US Housing & Mortgage Markets

A global bond selloff has pushed MBS yields to new yearly highs, with the 30-year Treasury touching levels unseen since 2007 — a jarring rate shock that arrives just as the shelter inflation picture was finally beginning to clarify.


RATES: A Technical Breakdown With Global Footprints

The rate environment deteriorated sharply at the end of last week, and the catalyst was as much geopolitical as economic. As Lawler (via McBride's Calculated Risk) details, the current coupon MBS yield hit a new yearly high, driven by a cascade that started in overseas markets before spilling into Treasuries. The 30-year Treasury yield reached its highest level since July 2007, while 30-year UK and Japanese government bond yields simultaneously hit their highest points since the late 1990s — a synchronized global repricing that underscores how interconnected the pressure is.
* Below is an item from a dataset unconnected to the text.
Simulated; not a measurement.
{"series": "the step X–H + H in a bond of the channel → bare X + H₂, in a cell of charge −1 (X is the site's own atom), at the dangling bonds in a stack of Si₄O₅N₂ on Si(001)", "what_changes": "the site", "about": "These values are gathered from the members' own records, and the series may have further members that aren't given here. A pair of members is compared in the methods that have both. The methods disagree on it if two put it in opposite orders, each by more than any stated margin, and it's otherwise too close to tell if one is within that margin. Signs are counted likewise. A percentage is null where the mean size is within the margin. Agreement between methods doesn't show that they're right.", "quantities": [{"quantity": "the barrier from the start, in eV", "methods_and_checks": ["Plane-wave PAW DFT, with waves that fade out about a cutoff of 510 eV and end at 561, the one k-point (¼, ¼, ¼) and 0.01 eV of Gaussian smearing. A learned potential proposed each route, and r²SCAN and HSE06 each relaxed its ends and its elastic band. The other hybrids are single points on HSE06's path, and the other functionals on r²SCAN's. Each member has its own lowest route, so the partner atoms can differ, as well as what the series changes. A route has a start and an end. Each is this route's own local minimum, with the reactants or the products side by side, and their lowest form can lie well under it. A site alone was relaxed once from the clean stack's structure, with no search for lower forms. A separate search found a neutral form over 0.1 eV lower in HSE06 for 36 of 135 vacancies and 2 of 177 dangling bonds, by 0.55 eV on average (43% of the top's height over the separated parts) and up to 1.8. Against 10 measured activation energies of H₂'s reaction with dangling bonds and of the H's loss, with zero-point terms, HSE06 was 0.35 eV off on average (16% of their size). That missed our marks, but beat predicting no change between like cases. The others' mean misses were: HISS 0.36 eV (17%), r²SCAN 0.39 eV (18%). At the Si and Ge of a channel, its barriers counted from H₂ in the gas were on average 0.33 eV too low (21%), and its energies to free an H atom 0.48 eV too high (18%). Those are all in Si, SiGe, SiC or SiO₂, and no other material's, passivant's or step's energy was checked."], "members": [{"member": "a dangling bond on Si, backed by three Si (a centre of the Pb family), at H119, 0.9 Å into the Si from interface 1, Si(001) under Si₄O₅N₂", "note": "In HSE06 and r²SCAN H238 starts on Si105 alone, and not midway in a bond.", "HSE06": 0.73, "HISS": 0.85, "r²SCAN": 0.64}, {"member": "a dangling bond on Si, backed by three Si (a model of the Pb1 centre), at H122, 1.0 Å into the Si from interface 2, Si(001) under Si₄O₅N₂", "note": "In HSE06 and r²SCAN H238 starts on Si4 alone, and not midway in a bond.", "HSE06": 1.41, "HISS": 1.68, "r²SCAN": 1.31}], "agreement": {"margin": 0.05, "all methods": {"on_each_member's_sign": {"agree": 2, "disagree": 0}, "on_each_pair's_order": {"agree": 1, "disagree": 0}}, "HISS against HSE06": {"on_each_member's_sign": {"agree": 2, "disagree": 0}, "on_each_pair's_order": {"agree": 1, "disagree": 0}, "mean_difference": 0.195, "mean_absolute_difference_as_percent_of_the_mean_size": 18.2, "mean_absolute_difference_in_changes_between_members_as_percent_of_their_mean_size": 22.1}, "r²SCAN against HSE06": {"on_each_member's_sign": {"agree": 2, "disagree": 0}, "on_each_pair's_order": {"agree": 1, "disagree": 0}, "mean_difference": -0.095, "mean_absolute_difference_as_percent_of_the_mean_size": 8.9, "mean_absolute_difference_in_changes_between_members_as_percent_of_their_mean_size": 1.5}}}, {"quantity": "the reverse barrier, in eV", "methods_and_checks": ["Plane-wave PAW DFT, with waves that fade out about a cutoff of 510 eV and end at 561, the one k-point (¼, ¼, ¼) and 0.01 eV of Gaussian smearing. A learned potential proposed each route, and r²SCAN and HSE06 each relaxed its ends and its elastic band. The other hybrids are single points on HSE06's path, and the other functionals on r²SCAN's. Each member has its own lowest route, so the partner atoms can differ, as well as what the series changes. A route has a start and an end. Each is this route's own local minimum, with the reactants or the products side by side, and their lowest form can lie well under it. A site alone was relaxed once from the clean stack's structure, with no search for lower forms. A separate search found a neutral form over 0.1 eV lower in HSE06 for 36 of 135 vacancies and 2 of 177 dangling bonds, by 0.55 eV on average (43% of the top's height over the separated parts) and up to 1.8. Against 10 measured activation energies of H₂'s reaction with dangling bonds and of the H's loss, with zero-point terms, HSE06 was 0.35 eV off on average (16% of their size). That missed our marks, but beat predicting no change between like cases. The others' mean misses were: HISS 0.36 eV (17%), r²SCAN 0.39 eV (18%). At the Si and Ge of a channel, its barriers counted from H₂ in the gas were on average 0.33 eV too low (21%), and its energies to free an H atom 0.48 eV too high (18%). Those are all in Si, SiGe, SiC or SiO₂, and no other material's, passivant's or step's energy was checked."], "members": [{"member": "a dangling bond on Si, backed by three Si (a centre of the Pb family), at H119, 0.9 Å into the Si from interface 1, Si(001) under Si₄O₅N₂", "note": "In HSE06 and r²SCAN H238 starts on Si105 alone, and not midway in a bond.", "HSE06": 0.28, "HISS": 0.36, "r²SCAN": 0.22}, {"member": "a dangling bond on Si, backed by three Si (a model of the Pb1 centre), at H122, 1.0 Å into the Si from interface 2, Si(001) under Si₄O₅N₂", "note": "In HSE06 and r²SCAN H238 starts on Si4 alone, and not midway in a bond.", "HSE06": 0.52, "HISS": 0.64, "r²SCAN": 0.45}], "agreement": {"margin": 0.05, "all methods": {"on_each_member's_sign": {"agree": 2, "disagree": 0}, "on_each_pair's_order": {"agree": 1, "disagree": 0}}, "HISS against HSE06": {"on_each_member's_sign": {"agree": 2, "disagree": 0}, "on_each_pair's_order": {"agree": 1, "disagree": 0}, "mean_difference": 0.1, "mean_absolute_difference_as_percent_of_the_mean_size": 25.0, "mean_absolute_difference_in_changes_between_members_as_percent_of_their_mean_size": 16.7}, "r²SCAN against HSE06": {"on_each_member's_sign": {"agree": 2, "disagree": 0}, "on_each_pair's_order": {"agree": 1, "disagree": 0}, "mean_difference": -0.065, "mean_absolute_difference_as_percent_of_the_mean_size": 16.3, "mean_absolute_difference_in_changes_between_members_as_percent_of_their_mean_size": 4.2}}}, {"quantity": "the reaction energy, in eV", "methods_and_checks": ["Plane-wave PAW DFT, with waves that fade out about a cutoff of 510 eV and end at 561, the one k-point (¼, ¼, ¼) and 0.01 eV of Gaussian smearing. A learned potential proposed each route, and r²SCAN and HSE06 each relaxed its ends and its elastic band. The other hybrids are single points on HSE06's path, and the other functionals on r²SCAN's. Each member has its own lowest route, so the partner atoms can differ, as well as what the series changes. A route has a start and an end. Each is this route's own local minimum, with the reactants or the products side by side, and their lowest form can lie well under it. A site alone was relaxed once from the clean stack's structure, with no search for lower forms. A separate search found a neutral form over 0.1 eV lower in HSE06 for 36 of 135 vacancies and 2 of 177 dangling bonds, by 0.55 eV on average (43% of the top's height over the separated parts) and up to 1.8. Against 10 measured activation energies of H₂'s reaction with dangling bonds and of the H's loss, with zero-point terms, HSE06 was 0.35 eV off on average (16% of their size). That missed our marks, but beat predicting no change between like cases. The others' mean misses were: HISS 0.36 eV (17%), r²SCAN 0.39 eV (18%). At the Si and Ge of a channel, its barriers counted from H₂ in the gas were on average 0.33 eV too low (21%), and its energies to free an H atom 0.48 eV too high (18%). Those are all in Si, SiGe, SiC or SiO₂, and no other material's, passivant's or step's energy was checked."], "members": [{"member": "a dangling bond on Si, backed by three Si (a centre of the Pb family), at H119, 0.9 Å into the Si from interface 1, Si(001) under Si₄O₅N₂", "note": "In HSE06 and r²SCAN H238 starts on Si105 alone, and not midway in a bond.", "HSE06": 0.45, "HISS": 0.49, "r²SCAN": 0.42}, {"member": "a dangling bond on Si, backed by three Si (a model of the Pb1 centre), at H122, 1.0 Å into the Si from interface 2, Si(001) under Si₄O₅N₂", "note": "In HSE06 and r²SCAN H238 starts on Si4 alone, and not midway in a bond.", "HSE06": 0.9, "HISS": 1.04, "r²SCAN": 0.85}], "agreement": {"margin": 0.05, "all methods": {"on_each_member's_sign": {"agree": 2, "disagree": 0}, "on_each_pair's_order": {"agree": 1, "disagree": 0}}, "HISS against HSE06": {"on_each_member's_sign": {"agree": 2, "disagree": 0}, "on_each_pair's_order": {"agree": 1, "disagree": 0}, "mean_difference": 0.09, "mean_absolute_difference_as_percent_of_the_mean_size": 13.3, "mean_absolute_difference_in_changes_between_members_as_percent_of_their_mean_size": 22.2}, "r²SCAN against HSE06": {"on_each_member's_sign": {"agree": 2, "disagree": 0}, "on_each_pair's_order": {"agree": 1, "disagree": 0}, "mean_difference": -0.04, "mean_absolute_difference_as_percent_of_the_mean_size": 5.9, "mean_absolute_difference_in_changes_between_members_as_percent_of_their_mean_size": 4.4}}}]}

The proximate triggers were multiple: hot inflation readings, above-expectation economic data, rising oil prices, and deepening fiscal concerns had already been nudging rates higher through early May. Then Friday's spike arrived on top of all that, triggered by disappointment from the Trump/Xi talks, which many market participants had priced as likely to ease Iranian conflict tensions and push oil lower — instead, oil jumped. Lawler quotes Treasury technical analyst Linda Richman on the 10-year breaking what had been assumed to be major support at 4.50%: it cut through "like a hot knife through buttah."

On spreads, CCMBS/Treasury spreads widened modestly — notable more for what didn't happen than what did. Given the sharp spike in actual and implied rate volatility, spreads held in better than expected, suggesting the MBS market isn't in distress, just expensive.
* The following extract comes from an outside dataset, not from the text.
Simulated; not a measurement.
{"material": "amorphous Hf₀.₈La₀.₂O₁.₉ on GaN", "family": "amorphous insulators on GaN and silicon carbide", "design": {"channel": "GaN", "host": "Hf", "guest": "La", "share": 0.2, "nitrogen": 0}, "what": "one cell of amorphous Hf₀.₈La₀.₂O₁.₉", "formula": "Hf24La6O57", "method": "Quenched from the melt with the learned potential PET-MAD, which also gave the vibrations, and relaxed with its cell in r²SCAN (our DFT code). The gap with vibrations is from one snapshot, so its difference from the gap at rest is noisy. A gap is at Γ. It passes over one filled level for every 20 anions, and up to as many empty ones that are spread over fewer than ten atoms. The optical permittivity is from r²SCAN in VASP.", "check_against_measurements": {"summary": "Barriers for holes were compared with 18 photoemission values from three groups, mostly of simple oxides on GaN. A change of insulator within one group's values was 0.63 eV off, against 1.03 eV for predicting no change, but among the metal oxides alone it was hardly better than predicting no change. Barriers for electrons failed the same check (1.6 eV off, no better than no change), and oxynitrides, the interface's own dipole and the other properties are unchecked.", "properties": {"barrier for holes": {"bar": "missed, with an error in a change of 0.63 eV, where 0.5 was allowed and predicting no change gives 1.03", "least_change_taken_as_resolved": "0.65 eV"}}, "failed": {"barrier for electrons": "an error in a change of 1.63 eV, against a bar of 0.50 and 1.60 for predicting no change"}}, "known_limit": "Against 12 measured cases on GaN and SiC, ten of this method's conduction edges were within about 0.8 eV, as often high as low. MgO's was about 3 eV too low, and that of an oxide of Al and Ti 1.5 eV too high. So a change in the barrier for electrons between insulators was no better than predicting none.", "caveats": ["By our own rule, a cell is partly crystallised if its cations' strongest Bragg peak is over half a perfect crystal's. Glassy ones have 0.15 to 0.4 of it, and some lie between.", "The hybrid's gaps of these glasses can miss those of real films by about 2 eV either way. Silica's is 9.9 eV against a measured 8.9 (Afanas'ev and Stesmans, 2000), and MgO's barriers on GaN are 2.3 eV for holes and 0.1 for electrons, against a measured 1.2 and 2.8 (Supardan and colleagues, 2019)."], "quench_ps": 14.1, "partly_crystallised": false, "density_g_cm3": 8.092, "optical_permittivity_zz": 3.993, "gap_ev": {"r2scan": 4.745, "hse06": 5.828, "dielectric_dependent_pbe0": 6.583, "dielectric_dependent_pbe0_with_vibrations": 6.443}, "cations": {"Hf": {"anions_around": 6.042, "median_bond_angstrom": 2.093}, "La": {"anions_around": 7.5, "median_bond_angstrom": 2.565}}, "largest_force_left_ev_angstrom": 0.032, "structure_from_learned_potential": {"lattice_angstrom": [[10.704, 0.0, 0.0], [0.0, 10.704, 0.0], [0.0, 0.0, 10.704]], "sites_fractional": [["O", 0.2045, 0.7255, 0.1633], ["O", 0.1425, 0.6743, 0.4331], ["Hf", 0.1634, 0.5013, 0.366], ["O", 0.316, 0.4434, 0.241], ["Hf", 0.3174, 0.8481, 0.815], ["O", 0.7771, 0.0607, 0.0465], ["Hf", 0.6814, 0.4193, 0.9334], ["O", 0.9982, 0.2582, 0.6506], ["O", 0.4226, 0.9578, 0.6827], ["Hf", 0.6033, 0.1954, 0.4735], ["O", 0.2043, 0.329, 0.4473], ["O", 0.5964, 0.9426, 0.8794], ["Hf", 0.6152, 0.9852, 0.703], ["O", 0.812, 0.5419, 0.2963], ["Hf", 0.8738, 0.8972, 0.0498], ["O", 0.6908, 0.1422, 0.3071], ["O", 0.9299, 0.8552, 0.4764], ["O", 0.4778, 0.4744, 0.6905], ["O", 0.1484, 0.0918, 0.4719], ["O", 0.6475, 0.9938, 0.5061], ["O", 0.5655, 0.275, 0.975], ["O", 0.6828, 0.8377, 0.332], ["O", 0.6232, 0.5314, 0.4665], ["O", 0.2189, 0.6965, 0.8898], ["O", 0.4742, 0.9655, 0.2244], ["Hf", 0.5932, 0.6277, 0.6268], ["Hf", 0.1855, 0.0591, 0.0069], ["La", 0.4051, 0.7826, 0.1246], ["Hf", 0.8977, 0.4664, 0.1427], ["O", 0.8086, 0.0198, 0.7202], ["O", 0.342, 0.1939, 0.0785], ["O", 0.4387, 0.0844, 0.4566], ["Hf", 0.3388, 0.38, 0.5978], ["O", 0.4954, 0.4925, 0.9613], ["O", 0.088, 0.2115, 0.9752], ["O", 0.8973, 0.7587, 0.1761], ["La", 0.5482, 0.0709, 0.0417], ["Hf", 0.8102, 0.9674, 0.4018], ["La", 0.0942, 0.8602, 0.301], ["O", 0.663, 0.581, 0.8113], ["Hf", 0.7169, 0.6931, 0.2127], ["Hf", 0.3699, 0.5608, 0.8353], ["O", 0.3372, 0.5399, 0.4681], ["O", 0.4716, 0.3257, 0.4607], ["O", 0.8408, 0.7983, 0.8926], ["O", 0.9865, 0.5185, 0.9778], ["O", 0.8035, 0.6237, 0.6013], ["O", 0.1883, 0.0298, 0.1965], ["Hf", 0.8299, 0.1734, 0.1885], ["O", 0.0472, 0.9313, 0.0128], ["O", 0.3941, 0.6964, 0.699], ["Hf", 0.0237, 0.2419, 0.4633], ["O", 0.6647, 0.798, 0.6983], ["O", 0.6639, 0.811, 0.076], ["Hf", 0.4134, 0.3666, 0.0767], ["O", 0.7532, 0.3222, 0.5267], ["O", 0.3454, 0.9433, 0.9811], ["O", 0.5382, 0.3583, 0.2161], ["O", 0.4587, 0.7314, 0.9154], ["O", 0.302, 0.2174, 0.6719], ["O", 0.8031, 0.3325, 0.8124], ["O", 0.2042, 0.0157, 0.8037], ["O", 0.5327, 0.6359, 0.2366], ["Hf", 0.6537, 0.7514, 0.8947], ["O", 0.2598, 0.468, 0.984], ["La", 0.3043, 0.165, 0.3048], ["O", 1.0, 0.4447, 0.4625], ["Hf", 0.8163, 0.2045, 0.6766], ["O", 0.3146, 0.8662, 0.3994], ["La", 0.908, 0.8073, 0.6836], ["O", 0.8756, 0.122, 0.491], ["O", 0.743, 0.5582, 0.0604], ["O", 0.2017, 0.8425, 0.6441], ["O", 0.234, 0.4701, 0.7269], ["Hf", 0.2599, 0.0462, 0.625], ["Hf", 0.8169, 0.4913, 0.4774], ["La", 0.0676, 0.3555, 0.8368], ["Hf", 0.143, 0.6018, 0.0391], ["O", 0.9093, 0.0052, 0.2444], ["Hf", 0.5061, 0.9095, 0.3997], ["O", 0.9546, 0.2843, 0.2777], ["O", 0.0724, 0.515, 0.2026], ["O", 0.6197, 0.1743, 0.6625], ["O", 0.4985, 0.7465, 0.4981], ["Hf", 0.4835, 0.485, 0.3392], ["O", 0.8049, 0.323, 0.0721], ["Hf", 0.3016, 0.7296, 0.5274]]}, "structure_after_r2scan": {"lattice_angstrom": [[10.741, -0.096, 0.239], [-0.096, 10.627, -0.268], [0.239, -0.268, 10.852]], "sites_fractional": [["O", 0.2018, 0.7193, 0.1673], ["O", 0.1373, 0.6654, 0.4341], ["Hf", 0.1538, 0.4917, 0.3569], ["O", 0.3085, 0.4432, 0.2361], ["Hf", 0.3117, 0.849, 0.8092], ["O", 0.808, 0.0531, 0.0561], ["Hf", 0.6628, 0.4391, 0.9061], ["O", 0.998, 0.2658, 0.6551], ["O", 0.4259, 0.965, 0.7004], ["Hf", 0.5941, 0.1968, 0.4897], ["O", 0.2038, 0.3355, 0.4565], ["O", 0.6053, 0.9644, 0.8995], ["Hf", 0.6119, 0.0017, 0.7229], ["O", 0.7971, 0.5437, 0.2893], ["Hf", 0.8762, 0.8761, 0.047], ["O", 0.6744, 0.1302, 0.3312], ["O", 0.9146, 0.8686, 0.4665], ["O", 0.4715, 0.4798, 0.6844], ["O", 0.1573, 0.0789, 0.482], ["O", 0.64, 0.9957, 0.5208], ["O", 0.5689, 0.2876, 0.9769], ["O", 0.6786, 0.8416, 0.3253], ["O", 0.6117, 0.5304, 0.4588], ["O", 0.2131, 0.6976, 0.8951], ["O", 0.4787, 0.9885, 0.2351], ["Hf", 0.5858, 0.6361, 0.6206], ["Hf", 0.206, 0.0568, 0.0048], ["La", 0.3925, 0.8139, 0.1289], ["Hf", 0.8884, 0.4746, 0.1299], ["O", 0.8074, 0.0355, 0.718], ["O", 0.3266, 0.1987, 0.0709], ["O", 0.4205, 0.0782, 0.4833], ["Hf", 0.3294, 0.3848, 0.5947], ["O", 0.4799, 0.4952, 0.9506], ["O", 0.0763, 0.2044, 0.0008], ["O", 0.8965, 0.7251, 0.1517], ["La", 0.6153, 0.1253, 0.1048], ["Hf", 0.8001, 0.9862, 0.3921], ["La", 0.0915, 0.8559, 0.3121], ["O", 0.6529, 0.5956, 0.8011], ["Hf", 0.7025, 0.6888, 0.2107], ["Hf", 0.3627, 0.5673, 0.8332], ["O", 0.3347, 0.5381, 0.4643], ["O", 0.4628, 0.3204, 0.4563], ["O", 0.8404, 0.8018, 0.8804], ["O", 0.9889, 0.5079, 0.9692], ["O", 0.7924, 0.6271, 0.5863], ["O", 0.2176, 0.9968, 0.1867], ["Hf", 0.958, 0.1485, 0.1364], ["O", 0.0411, 0.957, 0.027], ["O", 0.3834, 0.6979, 0.6925], ["Hf", 0.0378, 0.2274, 0.4667], ["O", 0.657, 0.8115, 0.6994], ["O", 0.6716, 0.8036, 0.0741], ["Hf", 0.405, 0.3674, 0.0689], ["O", 0.7376, 0.3297, 0.5359], ["O", 0.346, 0.9385, 0.972], ["O", 0.5168, 0.3348, 0.2129], ["O", 0.4549, 0.7362, 0.9072], ["O", 0.2822, 0.2303, 0.6827], ["O", 0.8039, 0.3381, 0.8224], ["O", 0.2049, 0.0203, 0.8118], ["O", 0.524, 0.6278, 0.2311], ["Hf", 0.6432, 0.7746, 0.8906], ["O", 0.2516, 0.4634, 0.9787], ["La", 0.3051, 0.1562, 0.3025], ["O", 0.9819, 0.4214, 0.4342], ["Hf", 0.8132, 0.2177, 0.6746], ["O", 0.3232, 0.8486, 0.3844], ["La", 0.8939, 0.8223, 0.6676], ["O", 0.8737, 0.1346, 0.49], ["O", 0.7289, 0.5331, 0.0518], ["O", 0.2076, 0.8536, 0.6354], ["O", 0.2241, 0.4787, 0.7264], ["Hf", 0.2727, 0.0508, 0.626], ["Hf", 0.8041, 0.488, 0.4636], ["La", 0.0821, 0.3415, 0.8353], ["Hf", 0.1379, 0.5993, 0.0396], ["O", 0.9169, 0.9863, 0.2439], ["Hf", 0.5079, 0.9148, 0.4044], ["O", 0.064, 0.2062, 0.2801], ["O", 0.0607, 0.5069, 0.199], ["O", 0.6147, 0.186, 0.6779], ["O", 0.4979, 0.7538, 0.5002], ["Hf", 0.4759, 0.4777, 0.3351], ["O", 0.8487, 0.2971, 0.1408], ["Hf", 0.3008, 0.7268, 0.5199]]}, "run_times": ["r²SCAN and HSE06 on the channel's crystal in our DFT code (4 atoms): 11 s on 16 vCPUs (Intel Xeon).", "melt, quench and vibrations of the glass with PET-MAD, 6 runs (87 atoms): 775 to 842 s each on 4 vCPUs (Intel Xeon).", "r²SCAN relaxation of the glass in our DFT code, 6 runs (87 atoms): 113 to 552 s each on 16 vCPUs (AMD EPYC, Intel Xeon).", "levels of the glass in our DFT code, once with HSE06 and twice with dielectric-dependent PBE0, 6 runs (87 atoms): 281 to 565 s each on 16 vCPUs (AMD EPYC).", "melt and quench of the insulator on the channel with PET-MAD, 10 runs (293 atoms): 813 to 1,729 s each on 16 vCPUs (AMD EPYC, Intel Xeon).", "r²SCAN relaxation of the stack in our DFT code, 10 runs (383 atoms): 530 to 1,262 s each on 16 vCPUs (AMD EPYC, Intel Xeon)."]}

For housing, the implication is direct: mortgage rates are moving higher, driven by forces almost entirely outside the domestic housing market's control.


SHELTER INFLATION: Past the Peak, But Which Way Now?

Erdmann's April tracker offers a measured counterpoint to the bond panic. He's in "wait-and-see mode" — deliberately so. Core CPI less shelter continues to track along the 2% growth path, which is the right signal to isolate: the Federal Reserve's inflation problem has always been partially a shelter lag story, and that chapter may be closing. Erdmann's framing is precise — shelter inflation is "permanently past its elevated period," but the live question is whether it's now drifting neutral or beginning to correct downward (which would be deflationary on shelter, a tailwind for affordability).

The complication, which Erdmann acknowledges directly, is Trump-driven policy noise. The inflation indexes that include energy saw a big bump this month, muddying the read. Disentangling genuine shelter disinflation from energy-driven headline effects — all against a backdrop of tariff uncertainty — makes it genuinely difficult to call the trend right now. Hence the wait.


Synthesis

The two signals from this cycle point in tension: Erdmann's tracker suggests the shelter inflation story could resolve favorably for housing affordability over the medium term, while Lawler's bond market read makes clear that the near-term rate environment just got more hostile. A global bond repricing — driven by geopolitics, fiscal anxiety, and dashed hopes from U.S.-China talks — is not something housing data can offset in the short run. Buyers facing rate quotes priced off a 30-year Treasury at 2007 highs will feel that before any shelter CPI improvement shows up in their monthly payment.

The next few weeks of data — particularly whether MBS spreads hold or widen further — will matter as much as any housing-specific release.


TL;DR - Rates shock: The 30-year Treasury hit its highest level since July 2007 after a global bond selloff; MBS yields set a new yearly high, directly pressuring mortgage rates upward. - Spreads resilient (so far): CCMBS/Treasury spreads widened only modestly despite the volatility spike, meaning the MBS market is repricing with the broader rate move rather than breaking down independently. - Shelter inflation at an inflection: Erdmann's tracker shows core CPI ex-shelter holding near 2%, with shelter inflation past its peak — but policy chaos and an energy spike are making the directional call genuinely murky.